The definition of "cocaine" in 18-18-102 (4), by its plain language, includes a mixture that includes any amount of cocaine. Therefore, the amount of cocaine involved in a transaction is determined by the total amount of the mixture containing the cocaine, not just the amount of cocaine in the mixture. People v. Esquivel-Alaniz, 985 P.2d 22 (Colo. App. 1999).

Possession of 28 grams or more of cocaine is not a separate offense, but rather triggers a mandatory sentencing provision. People v. Ramirez, 1 P.3d 233 (Colo. App. 1999) (decided under law in effect prior to 1997 amendment).

Possession of more than 25 grams of cocaine is an element that increases the length of sentence, not a separate offense. However, where defendant's sentence reflected the appropriate application of this section to the sentence imposed for his conviction of other charges under this section, his sentence did not need to be changed. Only the mittimus need be changed to reflect two convictions rather than three. People v. Esquivel-Alaniz, 985 P.2d 22 (Colo. App. 1999).

The general assembly intended to punish as a class 3 felony possession with intent to distribute a schedule II controlled substance when the amount possessed does not trigger the enhanced sentencing provisions of subsection (3). People v. Perry, 68 P.3d 472 (Colo. App. 2002).

Defendant's conviction and sentence for possession with intent to sell greater than 28 grams of a controlled substance must be vacated when defendant's conviction had already been enhanced by 18-18-407; and may not be applied as a sentence enhancer to either defendant's possession conviction or his conspiracy conviction because the charge of which defendant had notice in the charging document only allowed for the 28 grams or more of a controlled substance to be applied to the possession with intent to sell conviction. People v. Pineda-Eriza, 49 P.3d 329 (Colo. App. 2001).

Sufficient evidence to support crime of possession with intent to distribute. People v. Gilmore, 97 P.3d 123 (Colo. App. 2003).

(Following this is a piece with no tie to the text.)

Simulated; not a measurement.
{"formula": "C12H10Br4", "space_group": "P-1", "property": "band gap under pressure", "method": {"name": "r²SCAN+rVV10, from cells of slightly less and more volume with the shape and atoms relaxed, at 0 K", "program": "dft", "known_error": "In our tests of r²SCAN on nine mostly stiff crystals without moments, the gap's dE/d ln V was on average 1.0 eV from the measured one and its dE/dP 7 meV per GPa, though a soft crystal's error per GPa can be many times that."}, "notes": ["Its molecules, chains or layers are only weakly bound to one another, so the modulus, and any slope per GPa, is rough.", "The remaining notes are on the crystal's structure and ground state.", "In a crystal of molecules, the gap in r²SCAN+rVV10 was typically 35 to 45% narrower than by G₀W₀ in our tests."], "caution": "Some of these results are doubtful; see the notes after them.", "structure": {"cell": {"a": 6.866, "b": 8.389, "c": 11.774, "alpha": 94.15, "beta": 91.83, "gamma": 110.83}, "sites": [["C", "2i", 0.0074, 0.2395, 0.0314], ["C", "2i", 0.0342, 0.87, 0.6187], ["C", "2i", 0.0358, 0.6972, 0.6544], ["C", "2i", 0.0577, 0.3399, 0.2319], ["C", "2i", 0.0476, 0.7842, 0.8569], ["C", "2i", 0.0858, 0.9942, 0.726], ["C", "2i", 0.1684, 0.3893, 0.0092], ["C", "2i", 0.2178, 0.488, 0.2096], ["C", "2i", 0.2138, 0.939, 0.8155], ["C", "2i", 0.2731, 0.5121, 0.0978], ["C", "2i", 0.2612, 0.7085, 0.6817], ["C", "2i", 0.377, 0.8745, 0.7609], ["H", "2i", 0.0411, 0.4065, 0.4115], ["H", "2i", 0.056, 0.007, 0.235], ["H", "2i", 0.0767, 0.8556, 0.0377], ["H", "2i", 0.1183, 0.1445, 0.4198], ["H", "2i", 0.1496, 0.9159, 0.5553], ["H", "2i", 0.2103, 0.4108, 0.9221], ["H", "2i", 0.2569, 0.5998, 0.7277], ["H", "2i", 0.2989, 0.5839, 0.2785], ["H", "2i", 0.2879, 0.0395, 0.8837], ["H", "2i", 0.3976, 0.6281, 0.0796], ["Br", "2i", 0.2014, 0.2363, 0.6887], ["Br", "2i", 0.4041, 0.674, 0.5458], ["Br", "2i", 0.4185, 0.944, 0.3143], ["Br", "2i", 0.4634, 0.1842, 0.117]], "relaxed_in": "r²SCAN+rVV10", "starting_structure": "a measured one from the Crystallography Open Database"}, "values": {"gap_slope_with_pressure_meV_per_GPa": -99.6, "gap_slope_with_log_volume_eV": 1.14, "least_direct_gap_slope_with_log_volume_eV": 0.29, "hydrostatic_bulk_modulus_GPa": 11.4}, "ground_state": {"method": "r²SCAN+rVV10", "program": "dft", "energy_above_hull_meV_per_atom": 149, "band_gap_eV": 3.65, "magnetic_order": "none"}, "notes_on_the_results": {"notes": ["With 2% less and more volume (steps of 0.02 in ln V), and the shape and atoms relaxed, the pressure changes by +0.25 and −0.21 GPa, which is a bulk modulus of 11.4 GPa. Each 1% of volume changes a by 0.32%, b by 0.34% and c by 0.40%, and the angles too.", "The r²SCAN+rVV10 gap changes by −23 meV when squeezed and by +22 meV when stretched, so dE/d ln V is 1.14 eV and dE/dP is −99.6 meV per GPa.", "The least direct gap changes by −6 meV when squeezed and by +6 meV when stretched, so its dE/d ln V is 0.29 eV and its dE/dP is −25.7 meV per GPa.", "A slope of under 1 eV in the volume is within the method's error, so even its sign is unsure."]}, "run_times": {"this_property": ["r²SCAN+rVV10 relaxation in a fixed cell, 11 runs (52 atoms, 80 k-points): from 42 s (1 step) to 3.8 min (8 steps) on 16 vCPUs (Intel Xeon), summing to 21 min.", "r²SCAN+rVV10 single point with band energies, 3 runs (52 atoms, 18 k-points, bands at 38 k-points): 19 to 27 s each on 16 vCPUs (Intel Xeon), summing to 70 s.", "Together these used 5.9 vCPU-hours."]}}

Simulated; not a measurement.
{"formula": "Li3NbO4", "space_group": "Pmn2_1", "property": "electronic permittivity and Born charges", "method": {"name": "HSE06 perturbation theory, with the ions held, on the structure from r²SCAN", "program": "dft", "known_error": "In our tests of HSE06 on 19 crystals without moments, the electronic permittivity was typically 2% from the measured one, and at worst 35% too low."}, "notes": ["The indices and the reflectance, at normal incidence, hold well below the gap and above the vibrations, and the polarisability is by Clausius and Mossotti's relation. A single permittivity is a mean over directions, and the single index and the reflectance follow from the mean electronic permittivity. The principal indices are listed lowest first, and the birefringence is their spread.", "Tensors have x along a and y in the plane of a and b, and a Born tensor is that of the atom at its site's listed position, with a row for each direction of the field. An element's sites are numbered in the structure's order.", "The structure's stability wasn't tested in HSE06.", "The remaining notes are on the crystal's structure and ground state.", "In a wide-gap oxide of Ti, V, Nb, Ta, Mo or W, the gap in r²SCAN is typically 0 to 15% below the measured edge of absorption, by our tests."], "structure": {"cell": {"a": 6.506, "b": 5.604, "c": 4.895}, "sites": [["Li", "2a", 0, 0.1857, 0], ["Li", "4b", 0.2459, 0.3394, 0.4987], ["Nb", "2a", 0, 0.8365, 0.5058], ["O", "2a", 0, 0.1538, 0.3986], ["O", "2a", 0, 0.8344, 0.8854], ["O", "4b", 0.2355, 0.6757, 0.3977]], "relaxed_in": "r²SCAN", "starting_structure": "a calculated one from the Open Quantum Materials Database"}, "values": {"electronic_permittivity": 2.99, "refractive_index": 1.73, "principal_refractive_indices": [1.701, 1.724, 1.758], "birefringence": 0.056, "reflectance_below_the_gap": 0.071, "electronic_polarisability_Å3_per_formula_unit": 8.48, "electronic_permittivity_tensor": [[2.97, 0, 0], [0, 2.89, 0], [0, 0, 3.09]], "born_charges_e": [{"site": "Li1", "mean": 1.08, "tensor": [[1.29, 0, 0], [0, 0.86, -0.06], [0, 0.22, 1.08]]}, {"site": "Li2", "mean": 1.08, "tensor": [[0.96, -0.14, 0.14], [0.15, 1.22, -0.03], [-0.17, 0.12, 1.07]]}, {"site": "Nb", "mean": 4.01, "tensor": [[4.0, 0, 0], [0, 3.63, 0.04], [0, -0.05, 4.39]]}, {"site": "O1", "mean": -1.76, "tensor": [[-1.24, 0, 0], [0, -2.59, 0.43], [0, 0.45, -1.44]]}, {"site": "O2", "mean": -1.83, "tensor": [[-1.19, 0, 0], [0, -1.03, -0.01], [0, 0.01, -3.28]]}, {"site": "O3", "mean": -1.83, "tensor": [[-2.39, 0.79, 0.44], [0.54, -1.66, -0.22], [0.46, -0.2, -1.45]]}]}, "ground_state": {"method": "r²SCAN", "program": "dft", "energy_above_hull_meV_per_atom": 21, "magnetic_order": "none"}, "notes_on_the_results": {"notes": ["The remaining notes are on the crystal's structure and ground state.", "The crystal lies 21 meV per atom above another structure of this formula, a measured one (COD 2009724) in space group I-43m."]}, "run_times": {"this_property": ["HSE06 single point (16 atoms, 3×3×3 k-mesh): 10 s on 16 vCPUs (AMD EPYC).", "HSE06 DFPT permittivity and Born charges with their ground state (16 atoms, 3×3×3 k-mesh, further k-points of its own for the field's response): 40 s on 16 vCPUs (AMD EPYC).", "Together these used 13 vCPU-minutes."]}}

Evidence of a buyer-seller relationship, without more, does not constitute a conspiracy to distribute a controlled substance. People v. Lucero, 2016 COA 105, 381 P.3d 436.

Repeat offender penalty enhancer does not have to be considered by the jury. The fact of a prior conviction does not have to be proved a jury. People v. Gilmore, 97 P.3d 123 (Colo. App. 2003).

Court required to apply both 18-1.3-801 and this section. A second violation of this section for unlawful distribution and sale of a schedule II controlled substance increases the offense to a class 2 felony. If defendant has been convicted of three previous felonies, 18-1.3-801 (2) requires court to sentence defendant to four times the maximum of the presumptive range for a class 2 felony. People v. Cordova, 199 P.3d 1 (Colo. App. 2007).

Applied in People v. Donald, 637 P.2d 392 (Colo. 1981); People v. Nunez, 658 P.2d 879 (Colo. 1983); People v. Clements, 661 P.2d 267 (Colo. 1983); Holmes v. District Court, 668 P.2d 11 (Colo. 1983); People v. Sprow, 718 P.2d 524 (Colo. 1986); People v. Holmberg, 992 P.2d 705 (Colo. App. 1999).